At some point on that debt spiral, the markets are going to look forward and they are going to say there is no plausible way that Congress can correct this. And that could lead to a panic, cause a banking crisis, and ultimately put us deep into a recession that will be very hard to dig out of.


>> Michael Boskin: I'm less convinced that we'll find a tipping point, but it's certainly possible that the further we go along this route of rising debt GDP ratios, the more likely it is there'll be some serious consequence that's discontinuous, whether that's explicit financial crisis that causes problems or just a sharper slowdown in growth remains to be seen.

But I think it's fair to say whether there's an explicit tipping point we can recognize in advance or not, that the further down this road we go, the higher the debt GDP ratio, the fewer degrees of freedom, the less our ability to respond, the more difficult it will be to respond.

So it'd be wise to take out some insurance and start getting the debt GDP ratio under control.
>> Paul Schmelzing: In fact, I think we are very close to a very concerning and worrying tipping point because the US Has a unique position in the international financial system. It is the safe asset provider, the anchor, if you will, of the entire international financial system.

Right now. It is one thing if a member of the international financial system runs high debt levels, but never before has the safe asset provider run debt to GDP levels. As far as we can reconstruct, starting with the Republic of Venice, the safe asset provider of the 14th century.

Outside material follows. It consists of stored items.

DFT results

When a Zn atom (bonded to 4 O; 2.72 Å from the defect) at an O vacancy holding one H (charge -1; as H on metal; the missing O was bonded to 1 In, 1 Ga and 2 Zn; nearest metals Ga at 1.2 Å, Ga at 1.7 Å, Ga at 2.8 Å, Zn at 3.0 Å and In at 3.3 Å) in amorphous InGaZnO4 (cooled at 3 K/ps) is calculated with DFT-r2SCAN (remark: such values missed their lab check; a learned potential made the glass; it may ionize in a larger cell; metals trap two of the electrons, and in HSE06 such forms are almost never as stable as charge +1; the sign means little, as η is near 1), the electric quadrupole interaction constant C_Q(⁶⁷Zn) is 19.5 MHz and the η_Q is 0.94. When a Zn atom (bonded to 4 O; 2.55 Å from the defect) at an O vacancy holding one H (charge +1; as H on metal; the missing O was bonded to 4 Zn; nearest metals Zn at 2.1 Å, Zn at 2.3 Å, Zn at 2.4 Å, Zn at 2.6 Å and Zn at 3.3 Å) in amorphous multicomponent oxide with In, Ga and Zn cations in a mole ratio of 1:1:4 is calculated with DFT-r2SCAN (remark: such values missed their lab check; a learned potential made the glass; includes a lasting rearrangement of the glass), the electric quadrupole interaction constant C_Q(⁶⁷Zn) is 19.7 MHz and the η_Q is 0.14. When a Zn atom (bonded to 4 O at 1.93 to 2.01 Å) in a-In-Zn-O (cation ratio In:Zn = 1:5) (defect-free, melt-quenched sample 2) is calculated with r²SCAN with semicore states (remark: such values missed their lab check; a learned potential made the glass; the sign means little, as η is near 1), the electric quadrupole interaction constant C_Q(⁶⁷Zn) is -15.7 MHz. We ran DFT-r2SCAN on a Zn atom (bonded to 4 O; 3.46 Å from the defect) at an O vacancy holding one H (charge +1; as H on metal; the missing O was bonded to 1 In and 3 Zn; nearest metals Zn at 2.0 Å, Zn at 2.0 Å, In at 2.4 Å, Zn at 2.4 Å and Zn at 3.2 Å) in a-In-Zn-O (cation ratio In:Zn = 1:3) (remark: such values missed their lab check; a learned potential made the glass) and found that its electric quadrupole interaction constant C_Q(⁶⁷Zn) is 41.1 MHz and its η_Q is 0.40. We ran LAK on r²SCAN geometries on a Zn atom (neighbours O at 1.90, 2.03 and 2.03 Å; H at 1.68 Å; nearest metal In at 2.84 Å; 1.68 Å from the defect) at interstitial H (charge -1; as H on metal; nearest metals Zn at 1.7 Å, In at 2.0 Å, Zn at 2.5 Å, Ga at 3.1 Å and Zn at 3.1 Å) in amorphous multicomponent oxide with In, Ga and Zn cations in a mole ratio of 1:1:2 (remark: such values missed their lab check; a learned potential made the glass; usually not the lowest form at this charge) and found that its electric quadrupole interaction constant C_Q(⁶⁷Zn) is -20.0 MHz and its η_Q is 0.28.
Calculated properties

NbRuPt2 (P4/mmm) by TM → DOS near EF (about ±0.2 eV) 0.628 states/eV per atom, avg. Fermi velocity vF 3.879 10⁵ m/s
WTiC2 (Amm2) by AM05 → DOS near EF (about ±0.2 eV) 0.509 states/eV per atom
HfPtPdZn (I-4m2) by HISS → DOS near EF (about ±0.2 eV) 0.153 states/eV per atom, avg. Fermi velocity vF 3.480 10⁵ m/s
SrAgIn (C2/m) by HSE06 hybrid DFT → DOS near EF (about ±0.2 eV) 0.442 states/eV per atom
Mg2RuPtCu4 (I4/mmm) by r2SCAN meta-GGA → DOS near EF (about ±0.2 eV) 0.310 states/eV per atom, degree of spin polarisation around EF -9.97 %, maximum spin magnetic moment on a single atom 0.983 μ_B
CrB-type TaB by mTASK → DOS near EF (about ±0.2 eV) 0.187 states/eV per atom, avg. Fermi velocity vF 7.229 10⁵ m/s
La2ZnGa3Al4 (P-4m2) by HISS → DOS near EF (about ±0.2 eV) 0.336 states/eV per atom
AlB2-type TaB2 (P6/mmm), -1.2% biaxial strain in the (10-10) plane by HSE06 hybrid DFT → DOS near EF (about ±0.2 eV) 0.269 states/eV per atom, avg. Fermi velocity vF 10.61 10⁵ m/s, strain energy Es 5.776 meV per atom, ⟨σ∥⟩ (tension positive) -8.820 GPa
Y3Ru2In (P4/mmm), +2% biaxial strain in the (110) plane by WC → DOS near EF (about ±0.2 eV) 0.540 states/eV per atom, strain energy Es 6.193 meV per atom, ⟨σ∥⟩ (tension positive) 2.289 GPa
ZnNbCu4 (F-43m), at the lattice parameters of MgNbCu4 by r2SCAN meta-GGA → DOS near EF (about ±0.2 eV) 0.799 states/eV per atom
LaPt2Al2B (P4/mmm) by r2SCAN meta-GGA → DOS near EF (about ±0.2 eV) 0.541 states/eV per atom, Drude plasma energy ħω_p averaged over directions 4.602 eV, ab-plane unscreened plasma frequency 5.178 eV, Drude ħω_p (c-axis component) 3.149 eV, orientation-averaged ρλ product 13.38 10⁻¹⁶ Ω m², basal-plane resistivity scaling figure of merit (ρ0λ) 10.94 10⁻¹⁶ Ω m²
CaZr2Co2 (I4/mmm) by HSE06 hybrid DFT → DOS near EF (about ±0.2 eV) 0.588 states/eV per atom
HfTaNbC3 (P3m1), +2.4% biaxial strain parallel to (11-20), zero out-of-plane strain by DFT (PBEsol) → DOS near EF (about ±0.2 eV) 0.304 states/eV per atom, Drude plasma energy ħω_p averaged over directions 5.579 eV, orientation-averaged ρλ product 11.35 10⁻¹⁶ Ω m², ⟨σ∥⟩ (tension positive) 15.84 GPa
Zr6CSb (R-3), at the lattice parameters of Ti6CSb by TM → DOS near EF (about ±0.2 eV) 0.778 states/eV per atom
TiHfNiAu (P4mm) by LAK → DOS near EF (about ±0.2 eV) 0.646 states/eV per atom, avg. Fermi velocity vF 3.306 10⁵ m/s
PtAuGa (P6_3/mmc) by TASK → DOS near EF (about ±0.2 eV) 0.297 states/eV per atom
NiSiP (F-43m) by HSE06 hybrid DFT → DOS near EF (about ±0.2 eV) 0.407 states/eV per atom, avg. Fermi velocity vF 7.338 10⁵ m/s
VO2 (Fm-3m), at the lattice parameters of CrO2 by rSCAN → DOS near EF (about ±0.2 eV) 0.604 states/eV per atom, avg. Fermi velocity vF 1.530 10⁵ m/s, degree of spin polarisation around EF 100 %, maximum spin magnetic moment on a single atom 1.139 μ_B
Cr2Ir (Cmcm), shear strain of +1.12% between the [100] and [010] directions by DFT (PBEsol) → DOS near EF (about ±0.2 eV) 1.188 states/eV per atom, strain energy Es 0.733 meV per atom, tangential stress 1.717 GPa
Ba3Mn2O5 (Immm) by DFT (PBEsol) (remark: not the ground state) → DOS near EF (about ±0.2 eV) 0.165 states/eV per atom, degree of spin polarisation around EF -10.11 %, polycrystalline shear modulus in the Voigt-Reuss-Hill approximation 53.33 GPa, Young's modulus (Voigt–Reuss–Hill average) 135.9 GPa, maximum spin magnetic moment on a single atom 2.868 μ_B, ν (Hill average) 0.275
CaAg (Cmcm) by r2SCAN-L → DOS near EF (about ±0.2 eV) 0.589 states/eV per atom, avg. Fermi velocity vF 5.636 10⁵ m/s
Ti4C3 (R3m), at the lattice parameters of Mo4C3 by DFT (PBEsol) → DOS near EF (about ±0.2 eV) 0.455 states/eV per atom
NbVW (I4mm), at the lattice parameters of VCrW by HSE06 hybrid DFT → DOS near EF (about ±0.2 eV) 0.676 states/eV per atom, avg. Fermi velocity vF 6.453 10⁵ m/s
NiSiGe (Pmn2_1), at the lattice parameters of PtSiGe by r2SCAN meta-GGA → DOS near EF (about ±0.2 eV) 0.445 states/eV per atom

Never before has the Safe Asset Provider run debt and deficit levels. And as the US does today.
>> Michael Boskin: Well, the best thing we can do to reduce the pressure of federal borrowing and debt on the economy is to grow more rapidly. And obviously more federal borrowing and more debt will make that harder to do.

So constraining our borrowing will help in some regards, but growth will depend heavily on future productivity enhancements from technology and other ways, our human capital investments doing a better job in our schools, particularly for the the parts of our population are not getting well educated now and things of that sort.

Less regulation targeted on the things we really need to regulate and giving some flexibility in how people and households and businesses react to it while achieving the regulatory goals. All those would help a lot.
>> Marc Goldwein: We need strong economic growth to get our debt under control, but there is no realistic amount of growth that can solve it on its own.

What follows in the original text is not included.